PS, here's a pic for anyone interested. It's giant in a rack for a mono unit!

https://www.oldradio.com/archives/hardware/Gates-L-devil.jpg
 
Last edited:
I barely recall this from maybe a decade or more ago....IIRC, there is some sort of internal tone generator inside the circuitry used for doing the balancing adjustments. Been too long, so sorry I don't recall more. And the Gates docs are As Clear As Mud! lol

Bri

PS, here's a pic for anyone interested. It's giant in a rack for a mono unit!

https://www.oldradio.com/archives/hardware/Gates-L-devil.jpg
The "tone generator" is the filament winding of the power transformer. These things were a beast to keep lined up, they drifted badly, and the gain control, particularly the expansion, was wicked bad. But hey, it was 1958. The "balancing" procedure basically sets up the differential amp to null common-mode signals, thus to reject control voltage feed-through, a condition that was temporary at best.
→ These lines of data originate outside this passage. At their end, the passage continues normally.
Relaxed point defects in Cd4SSeTe2 (R3m)

Each is one defect in a periodic cell, named by the atoms that it adds and removes. Nearby atoms may have rearranged, and its site needn't be the most stable one. Unless it was free, the lattice is the bulk crystal's, which may come from another functional.

One S vacancy (Cd28S6Se7Te14, charge +2), relaxed in r2SCAN+rVV10:
55
Lattice="-11.0357 -3.8229 0 -8.8285 7.6457 0 -2.2071 -1.2743 -14.4407" pbc="T T T"
S -6.709 -1.323 -11.931
S -15.563 -1.186 -11.946
S -11.045 -1.179 -11.941
S -13.262 2.406 -11.933
S -8.734 2.486 -11.937
S -17.525 2.593 -11.939
Cd -13.335 -0.098 -11.192
Cd -8.837 -0.01 -11.232
Cd -17.696 0.12 -11.189
Cd -15.326 3.798 -11.19
Cd -10.361 -3.413 -11.04
Cd -5.103 0.38 -11.038
Cd -11.008 3.032 -11.048
Se -11.057 -3.844 -8.595
Se -13.233 0.015 -8.585
Se -8.834 -0.02 -8.596
Se -4.391 -0.022 -8.596
Se -15.501 3.821 -8.582
Se -11.031 3.84 -8.602
Se -6.611 3.781 -8.582
Cd -13.24 -2.505 -7.777
Cd -15.456 1.274 -7.789
Cd -13.289 5.059 -7.81
Cd -8.782 5.069 -7.777
Cd -8.864 -2.54 -7.691
Cd -6.626 1.235 -7.737
Cd -11.015 1.279 -7.745
Te -13.214 -2.59 -4.977
Te -15.429 1.254 -5
Te -11.045 1.298 -4.972
Te -6.625 1.273 -4.967
Te -13.257 5.094 -5.02
Te -8.841 5.125 -4.977
Te -8.851 -2.576 -4.908
Cd -4.383 2.531 -3.956
Cd -6.621 -1.278 -3.933
Cd -11.05 -1.233 -3.904
Cd -17.621 2.493 -3.897
Cd -13.258 2.569 -3.906
Cd -8.826 2.577 -3.942
Cd -11.078 6.34 -3.877
Te -4.435 2.557 -1.159
Te -6.594 -1.24 -1.138
Te -11.056 -1.133 -1.083
Te -17.539 2.5 -1.077
Te -8.821 2.534 -1.147
Te -13.252 2.565 -1.118
Te -11.123 6.296 -1.062
Cd -11.021 -3.801 -0.792
Cd -13.345 0.038 -0.036
Cd -8.76 0.012 -0.035
Cd -4.431 0.075 -0.021
Cd -11.005 3.731 -0.024
Cd -6.646 3.766 -0.028
Cd -15.391 3.914 -0.03

One S vacancy (Cd28S6Se7Te14, charge -2), loosely relaxed in r2SCAN+rVV10:
55
Lattice="-11.0357 -3.8229 0 -8.8285 7.6457 0 -2.2071 -1.2743 -14.4407" pbc="T T T"
Cd -15.331 -1.37 -14.424
Cd -8.794 2.625 -14.401
Cd -12.889 -4.903 -13.429
S -15.388 -1.612 -11.892
S -6.84 -1.327 -11.923
S -11.01 -1.19 -11.944
S -17.596 2.37 -11.926
S -13.367 2.42 -11.918
S -8.85 2.666 -11.896
Cd -11.109 -3.893 -11.6
Cd -8.885 0.184 -11.35
Cd -4.364 -0.543 -11.319
Cd -17.557 -0.212 -11.349
Cd -13.3 -0.139 -11.324
Cd -15.54 3.765 -11.314
Cd -11.96 4.574 -11.23
Se -11.045 -3.813 -8.841
Se -17.64 0.007 -8.651
Se -8.819 0.017 -8.656
Se -11.061 3.858 -8.745
Se -13.258 -0.012 -8.636
Se -4.419 0.001 -8.634
Se -15.404 3.859 -8.615
Cd -13.21 -2.577 -7.857
Cd -8.859 -2.554 -7.906
Cd -11.033 1.308 -7.917
Cd -8.842 5.143 -7.935
Cd -15.451 1.302 -7.824
Cd -6.613 1.294 -7.824
Cd -13.191 5.135 -7.697
Te -8.832 -2.562 -5.059
Te -11.006 1.276 -5.055
Te -8.853 5.148 -5.062
Te -13.196 -2.584 -5.006
Te -15.459 1.294 -4.988
Te -6.607 1.276 -4.989
Te -13.152 5.143 -4.863
Cd -11.01 -1.252 -3.85
Cd -6.645 -1.287 -3.882
Cd -13.212 2.53 -3.895
Cd -4.36 2.546 -3.902
Cd -8.817 2.609 -3.918
Cd -17.68 2.554 -3.833
Cd -10.935 6.421 -3.634
Te -10.974 -1.471 -1.066
Te -6.597 -1.327 -1.084
Te -13.189 2.491 -1.085
Te -17.814 2.627 -1.051
Te -8.798 2.575 -1.12
Te -4.4 2.557 -1.096
Te -10.747 6.55 -0.829
Cd -8.851 0.009 -0.038
Cd -4.362 -0.032 -0.013
Cd -15.475 3.711 -0.019
Cd -11.014 3.907 -0.012

One S vacancy (Cd28S6Se7Te14, charge -1, atomic moments summing to 0.5 μB), relaxed in r2SCAN+rVV10:
55
Lattice="-11.0357 -3.8229 0 -8.8285 7.6457 0 -2.2071 -1.2743 -14.4407" pbc="T T T"
Cd -8.794 2.566 -14.402
Cd -13.085 -5.008 -13.461
S -11.004 -1.214 -11.959
S -15.36 -1.47 -11.913
S -6.695 -1.344 -11.938
S -17.62 2.417 -11.937
S -13.326 2.523 -11.932
S -8.809 2.57 -11.9
Cd -11.015 -3.836 -11.563
Cd -4.36 -0.287 -11.354
Cd -17.606 -0.182 -11.321
Cd -13.238 -0.044 -11.284
Cd -8.811 0.091 -11.335
Cd -15.523 3.763 -11.28
Cd -11.751 4.562 -11.316
Se -11.057 -3.824 -8.83
Se -11.076 3.884 -8.771
Se -4.39 -0.027 -8.674
Se -13.269 0.014 -8.616
Se -8.836 -0.003 -8.65
Se -15.448 3.85 -8.595
Se -6.614 3.82 -8.641
Cd -13.21 -2.559 -7.855
Cd -11.039 1.323 -7.899
Cd -8.852 5.131 -7.912
Cd -8.882 -2.558 -7.848
Cd -15.479 1.303 -7.774
Cd -6.612 1.265 -7.85
Cd -13.22 5.106 -7.717
Te -13.21 -2.565 -5.011
Te -8.842 -2.58 -5.002
Te -11.022 1.232 -5.038
Te -6.608 1.258 -5.018
Te -8.839 5.13 -5.05
Te -15.506 1.316 -4.936
Te -13.169 5.123 -4.896
Cd -6.63 -1.29 -3.893
Cd -13.215 2.523 -3.91
Cd -8.829 2.574 -3.943
Cd -4.388 2.55 -3.916
Cd -11.02 -1.295 -3.803
Cd -17.728 2.564 -3.743
Cd -10.953 6.414 -3.721
Te -6.605 -1.335 -1.092
Te -13.185 2.491 -1.105
Te -4.401 2.539 -1.114
Te -8.811 2.573 -1.136
Te -10.977 -1.51 -0.981
Te -17.838 2.613 -0.931
Te -10.782 6.523 -0.917
Cd -8.845 0.02 -0.065
Cd -13.147 -0.081 -0.02
Cd -4.365 -0.051 -0.047
Cd -15.449 3.71 -0.041
Cd -11.025 3.91 -0.034

One Se vacancy (Cd28S7Se6Te14, charge +2), relaxed in r2SCAN+rVV10:
55
Lattice="-11.0357 -3.8229 0 -8.8285 7.6457 0 -2.2071 -1.2743 -14.4407" pbc="T T T"
Cd -8.827 2.555 -14.437
S -15.45 -1.306 -11.929
S -11.059 -1.261 -11.939
S -6.63 -1.288 -11.897
S -17.645 2.545 -11.906
S -8.826 2.546 -11.91
S -13.251 2.56 -11.893
S -11.008 6.378 -11.928
Cd -15.45 3.826 -11.813
Cd -17.632 -0.033 -11.351
Cd -8.871 0.001 -11.353
Cd -11.031 -3.775 -11.34
Cd -13.28 -0.018 -11.345
Cd -4.375 -0.026 -11.342
Cd -11.013 3.858 -11.343
Se -11.097 -3.876 -8.677
Se -13.157 -0.004 -8.683
Se -8.883 0.049 -8.689
Se -4.464 0.069 -8.679
Se -10.946 3.839 -8.68
Se -6.629 3.752 -8.685
Cd -13.265 -2.541 -7.838
Cd -6.702 1.231 -7.75
Cd -11.035 1.359 -7.751
Cd -8.735 5.076 -7.76
Cd -9.454 -2.21 -7.557
Cd -15.421 0.57 -7.562
Cd -12.624 5.471 -7.564
Te -13.25 -2.557 -5.02
Te -10.997 1.207 -4.97
Te -6.599 1.336 -4.972
Te -8.912 5.099 -4.98
Te -8.768 -2.599 -4.941
Te -15.448 1.332 -4.938
Te -13.311 5.058 -4.941
Cd -11.023 -1.348 -3.866
Cd -6.624 -1.175 -3.859
Cd -17.744 2.485 -3.87
Cd -13.155 2.499 -3.853
Cd -8.834 2.56 -3.863
Cd -4.367 2.584 -3.86
Cd -11.11 6.394 -3.843
Te -11.037 -1.279 -1.095
Te -6.61 -1.288 -1.077
Te -17.68 2.536 -1.097
Te -8.806 2.535 -1.085
Te -13.239 2.557 -1.073
Te -4.416 2.57 -1.084
Te -11.045 6.368 -1.064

For the time, the manuals were actually not bad. At least the published a full parts list and schematic with test points. Find that today. What was clear as mud was the audio.

These things were responsible for the 1960s crowd noise "rush up" during commentary pauses of sports broadcasts. They were only used at stations until something better came along, or those that could only afford Gates gear, which was meant to be....um....affordable.

The entire Gates business model focussed on making affordable gear for the massive number of small stations getting new licenses for the first 30 years, and their products peaked in the late 1950s. In 1957 Gates was purchased by Harris Intertype, and under the Harris name, they constantly tried for lower cost products. The Level Devil was definitely from those days when Gates became known as the "Quincy Tin Works" for it's cheap products. Whereas the much sought-after Sta-Level was produced before Harris took over, the Level Devil was after. The Sta-Level was accidentally sort of good, and the Level Devil is sort of the other direction. Just because it has tubes and transformers doesn't mean it's a good design. Every one of them was taken out of service as soon as something better was available. Which didn't take long. And I say honestly, I don't miss the Level Devils that were in my life. The name was entirely appropriate.

In 1975 Harris Intertype ditched the Gates name completely along with the "Intertype" designation, and made a play for bigger higher quality markets. They sort of won some of it for a while, but still concentrated on the small stations with products like the MW-1, the first "practical" all solid-state 1kW AM transmitter at a time when competing companies like RCA still sold tube rigs. Harris is now Gates Air and doesn't make studio audio products at all. They make transmitters and audio transport systems (studio-to-transmitter links).